::: EXTRACT PROVIDED

[Logo]

Enchant

by Dom Lachowicz - <domlachowicz@gmail.com>

News

April 1, 2010: Enchant 1.6.0 released. See below for download information.

  • Fix bug 12567: the ispell sources aren't licensed under the LGPL
  • Add a function to get enchant's version (enchant_get_version)
  • Disable zemberek plugin by default, as it's known to cause issues/crashes with WebKit
  • Fix bug 12472: Win32 DLL dependency not found popup occurs when module has unmet dependencies
  • Possibly fix Ubuntu bug 474062
  • Fix bug 12409: Registry handle not closed in enchant_get_registry_value_ex
  • Fix bug 12406: Leak in _enchant_get_user_home_dirs() on Windows
  • Fix bug 12007: Update FSF address
  • Fix bug 12305: Zemberek module lists a Turkish dictionary even without Zemberek installed
  • Don't assert if passed a null string list
  • Fix bug 12350: enchant_pwl_init_with_file truncates pwl file
  • Fix a double-free memory corruption bug
  • Fix bug 12173: fix some small memory leaks
  • Fix bug 12174: mis-acceptence of dictionaries which start with a partial match of the lang id
  • Fix bug 12160: enchant 1.5.0 always looks in "lib" dir for plugins
  • Fix the build with the MSVC compiler
  • Add a --with-system-myspell option
  • Package missing compile-resource file
  • Compare paths ignoring case sensitivity on windows

May 23, 2009: Enchant 1.5.0 released. See below for download information.

  • TODO: someone should update this :)

May 5, 2008: Enchant 1.4.2 released. See below for download information.

::::::

AIM OF THE EXERCISE -
Use the Enchant news page to answer these.
1. On what date was Enchant 1.6.0 released?
2. Which plugin was disabled by default in that release?
3. Which version of Enchant came out on May 5, 2008?

::: INFORMATION PROVIDED

Relaxed structures: amorphous C56H44 at 1.827 g/cm³

A learned potential made each cell by melting and quenching, and DFT then relaxed it at 0 K.

A cell of the glass, at a fixed density (C81H64), relaxed in r2SCAN+rVV10:
145
Lattice="9.8059 0 0 0 9.8059 0 0 0 9.8059" pbc="T T T"
C 4.384 3.441 0.03
H 9.783 5.583 0.15
C 1.903 8.296 0.089
H 0.559 3.922 0.222
H 2.913 8.638 0.284
H 1.107 0.522 0.451
H 2.054 1.831 0.548
H 7.606 2.345 0.496
H 4.762 4.369 0.462
C 9.524 4.569 0.462
C 6.635 2.807 0.647
C 6.141 8.026 0.611
C 7.282 8.853 0.698
C 3.039 1.445 0.798
H 6.796 3.853 0.92
H 1.629 7.661 0.95
H 1.914 5.308 1.126
H 9.02 1.206 1.211
C 3.863 2.608 1.176
H 0.48 2.379 1.309
C 4.289 6.786 1.282
H 6.191 2.309 1.502
H 7.589 6.024 1.472
C 5.439 7.493 1.728
H 2.39 9.365 1.675
H 9.37 7.483 1.839
C 7.684 9.463 1.83
C 2.993 0.415 1.892
C 9.114 4.579 1.868
H 4.017 0.042 2.047
C 8.871 0.441 1.966
C 2.342 5.448 2.104
H 1.704 3.182 2.225
C 0.755 2.654 2.326
C 8.226 5.712 2.307
C 3.491 6.144 2.305
C 4.018 2.851 2.498
C 9.131 6.901 2.737
H 7.078 9.415 2.718
H 4.565 3.734 2.815
C 9.55 3.664 2.797
C 9.767 0.334 2.957
H 6.903 4.241 3.011
H 1.839 5.008 2.956
H 0.28 6.448 3.037
C 5.821 7.516 3.015
H 1.595 7.958 3.056
C 2.475 0.926 3.198
C 0.981 1.408 3.159
H 6.3 1.587 3.172
H 6.777 7.911 3.285
C 7.381 5.14 3.41
C 3.318 2.122 3.539
H 6.594 5.781 3.738
C 3.954 6.225 3.681
H 5.494 9.442 3.784
C 8.806 7.861 3.857
H 3.485 8.991 3.945
C 5.069 6.909 4.046
C 1.449 8.47 4.011
C 9.801 9.044 4.003
C 6.438 2.046 4.148
H 5.994 3.033 4.126
C 2.553 9.521 4.144
H 0.81 1.718 4.195
C 9.243 3.842 4.168
H 7.52 2.182 4.285
H 3.346 5.709 4.412
C 8.259 4.774 4.556
C 3.122 2.729 4.734
C 5.65 9.619 4.841
H 9.771 3.255 4.89
H 3.624 3.68 4.868
H 1.198 6.48 4.909
C 8.084 7.734 5.019
C 1.603 7.468 5.148
H 2.626 0.003 5.183
C 5.871 1.18 5.213
H 8.958 0.78 5.33
C 5.623 7.116 5.415
H 2.651 7.348 5.429
C 9.484 9.624 5.406
C 2.11 2.336 5.637
H 1.791 1.318 5.707
C 8.041 5.448 5.733
C 7.163 6.737 5.75
C 5.628 8.625 5.753
H 6 3.618 5.927
H 1.081 7.811 6.038
C 8.588 8.619 6.019
H 0.573 9.802 5.997
H 2.964 4.679 6.089
H 4.993 6.601 6.149
C 1.379 3.279 6.328
C 1.948 4.517 6.429
C 5.551 1.602 6.453
H 3.264 0.025 6.641
C 5.54 3.075 6.757
H 4.518 3.449 6.822
H 7.597 2.087 7.079
C 0.177 2.94 7.104
C 8.737 5.204 7.112
C 5.632 8.979 7.156
C 8.856 3.713 7.292
C 7.243 7.117 7.293
C 8.397 8.086 7.258
C 5.123 0.602 7.535
C 3.609 0.478 7.565
C 1.584 5.206 7.563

::::::

ANSWER TO THE PROBLEM -
1. April 1, 2010
2. zemberek
3. 1.4.2